Build-To-Order (BTO) flats in Sengkang and Punggol may have been unpopular when they were first launched, with complaints over the location and lack of amenities.
But home buyers who signed up for the flats 10 years ago are now having the last laugh, with the value of their homes nearly tripling.
The Straits Times looked at data provided by SRX Property on flats launched in and after 2002, when the BTO system began.
Of these, Sengkang four-roomers with leases starting in 2009 saw the most number of transactions. They had cost up to $205,000 when first launched around 2005.
Their average resale price over the past three years was $566,880, about 2.8 times the highest price that home owners would have paid to HDB.
Over the past year, even though the market has cooled, Sengkang four-roomers still regularly fetch above $500,000 on the resale market. Even the lowest recorded sale was $410,000, twice the highest original launch price.
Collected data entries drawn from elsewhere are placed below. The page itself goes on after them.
CsZn₄Ga₃O₉ in P1, Ga_Zn + Zn_Ga antisite pair, charge: 0 by ML-DFT-r2SCAN -> close anti-site pair energy 0.27 eV
V₃Al₄Ta₂Y₁₈ in P-1, Ta–V antisite pair, charge: 0 by ML-r2SCAN+U -> close anti-site pair energy 0.09 eV
PrZn2 in Imma, Pr and Zn on each other's sites, charge: 0 by ML-DFT-r2SCAN -> close anti-site pair energy 2.14 eV
PtCdAg₂Se₄ in I-42m, Ag_Cd + Cd_Ag antisite pair, charge: 0 by ML-r2SCAN+rVV10 -> close anti-site pair energy 0.00 eV
GaTb₃O₆ in Cmc2₁, Ga_Tb + Tb_Ga antisite pair, charge: 0 by ML-DFT-r2SCAN -> close anti-site pair energy 2.59 eV
Ti₂Mn₂Y in Fddd, Ti_Mn + Mn_Ti antisite pair, charge: 0 by ML-DFT-r2SCAN -> close anti-site pair energy 0.23 eV
Pd₃Ti in Pm-3m, Pd_Ti + Ti_Pd antisite pair, charge: 0 by ML-DFT-r2SCAN -> close anti-site pair energy 1.29 eV
CuV₃Ti₈Sb₈ in P2/m, Cu_Ti + Ti_Cu antisite pair, charge: 0 by ML-r2SCAN+rVV10 -> close anti-site pair energy 1.01 eV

Nb2Mg3Se8 (space group Pbam), Mg vacancy by ML-r2SCAN with HSE06 band edges (remark: further charges may be stable) -> transition level above valence band (+1/0) 0.27 eV
Ba2Ge3Ni3Sr (space group Amm2) by ML-r2SCAN -> formation energy -0.48 eV per atom
(221) CrTi surface (space group Pm-3m) by ML-r2SCAN -> work function 3.70 eV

The second-most common transactions were those of Punggol four-roomers with leases beginning in 2007.
Their average resale price was $484,577 overall, though this has dipped to $449,208 since last year.
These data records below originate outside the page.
β-(Al₀.₂₅Ga₀.₇₅)₂O₃/β-(Al₀.₇₅In₀.₂₅)₂O₃, coherently strained to (010)-oriented β-AlGaO₃ by an ML model of a dielectric-dependent hybrid with spin–orbit coupling (remark: this method failed a lab check) -> conduction band offset ΔEc (positive if lower in β-Al₀.₅Ga₁.₅O₃) 0.24 eV
amorphous 29.9In₂O₃–49.4GeO₂–20.8SiO₂ (mol%) by ML-r2SCAN+rVV10 (remark: a learned potential made the glass) -> density (d) 5.17 g/cc
Co2 F7 La1 (Pnma) by ML-r2SCAN+U -> hole effective mass mh* 31.5 m_e
C₁₀H₈O₂ (P1̄) by ML-r2SCAN, averaged at 300 K, over all directions -> ⟨mh*⟩ 5.3 m_e
Ni2ZnP2 (C2/m), (001) surface by ML-DFT (r2SCAN) -> surface energy per unit area 0.82 J/m²
W5Si3 on Si(111), with segregated As by ML-DFT (r2SCAN) -> interfacial energy per unit area (γ_int) 1.28 J/m²
YScO₃(001)/BeSe(110) stack by ML-r2SCAN+rVV10 (remark: this method failed a lab check) -> separation work 1.98 J/m²
a-In₆S₆₄Se₃₀ by ML-r2SCAN+rVV10 (remark: a learned potential made the glass) -> elastic modulus (E) 11.9 GPa
KHgF₃(110)/MgTiO₃(101̄4) stack by ML-r2SCAN+rVV10 (remark: this method failed a lab check) -> separation work 1.32 J/m²
InAlP (In content 62.5%)/In₀.₄₃₇₅Al₀.₄₃₇₅Ga₀.₁₂₅P, coherently strained to (001)-oriented GaAs by ML-HSE06 with spin–orbit coupling (remark: this method failed a lab check) -> conduction band offset ΔEc (positive if lower in In₀.₆₂₅Al₀.₃₇₅P) -0.13 eV
Ge2 Nb6 O11 (R3̄m) by ML-DFT (r2SCAN) -> K0 142 GPa
bcc molybdenum, dilute Nb solute by ML-DFT (r2SCAN) -> solution energy relative to the elemental solute -0.48 eV
As16 Ba7 La8 S48 Sr1 (P1̄), point defect Ba_La, at the chemical potential limit most favorable to the defect by ML-r2SCAN+rVV10 with HSE06 band edges (remark: further charges may be stable) -> defect formation energy at mid-gap 0.24 eV
Fe3 I1 Li4 O12 Si3 (P4̄3n) by ML-DFT (r2SCAN) (remark: without LO-TO splitting) -> highest phonon wavenumber at q = 0 (without LO–TO splitting) 1013 1/cm
In0.1875Ga0.8125As0.5P0.5/In0.375Al0.625P on GaAs(001) by ML-HSE06 with spin–orbit coupling (remark: this method failed a lab check) -> conduction band offset ΔEc (positive if lower in In₀.₁₈₇₅Ga₀.₈₁₂₅As₀.₅P₀.₅) -0.05 eV
Au1 Hg1 Sc1 Zn1 (F4̄3m) by ML-DFT (r2SCAN) -> K0 104 GPa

But this is still more than 2.5 times the highest launch price in 2003, when HDB offered these for $138,000 to $178,000.
Analysts noted that the overall market over the past 10 years has also improved, with the resale price index rising by about 90 per cent.
But BTO units have rightly beat the market, said R'ST Research director Ong Kah Seng, who added: "These are subsidised flats, so it is a given that the prices will appreciate significantly between occupation and when they can be resold."
Another factor is that those once underdeveloped towns have blossomed, he added.
Marketing manager Frieda Chan and her husband sold their four-room Sengkang flat, which they had bought for $193,000, for more than $500,000 last month.
"We didn't expect to sell it so quickly," said Ms Chan, 34, who found a buyer within a week.
The couple, who have two daughters, bought a jumbo resale flat in Ang Mo Kio. They paid about $800,000 for it, and Ms Chan's in-laws will be moving in with them.
"I think it's worth it," she said. "We wanted a bigger space and it will be closer to my older daughter's primary school and our workplaces."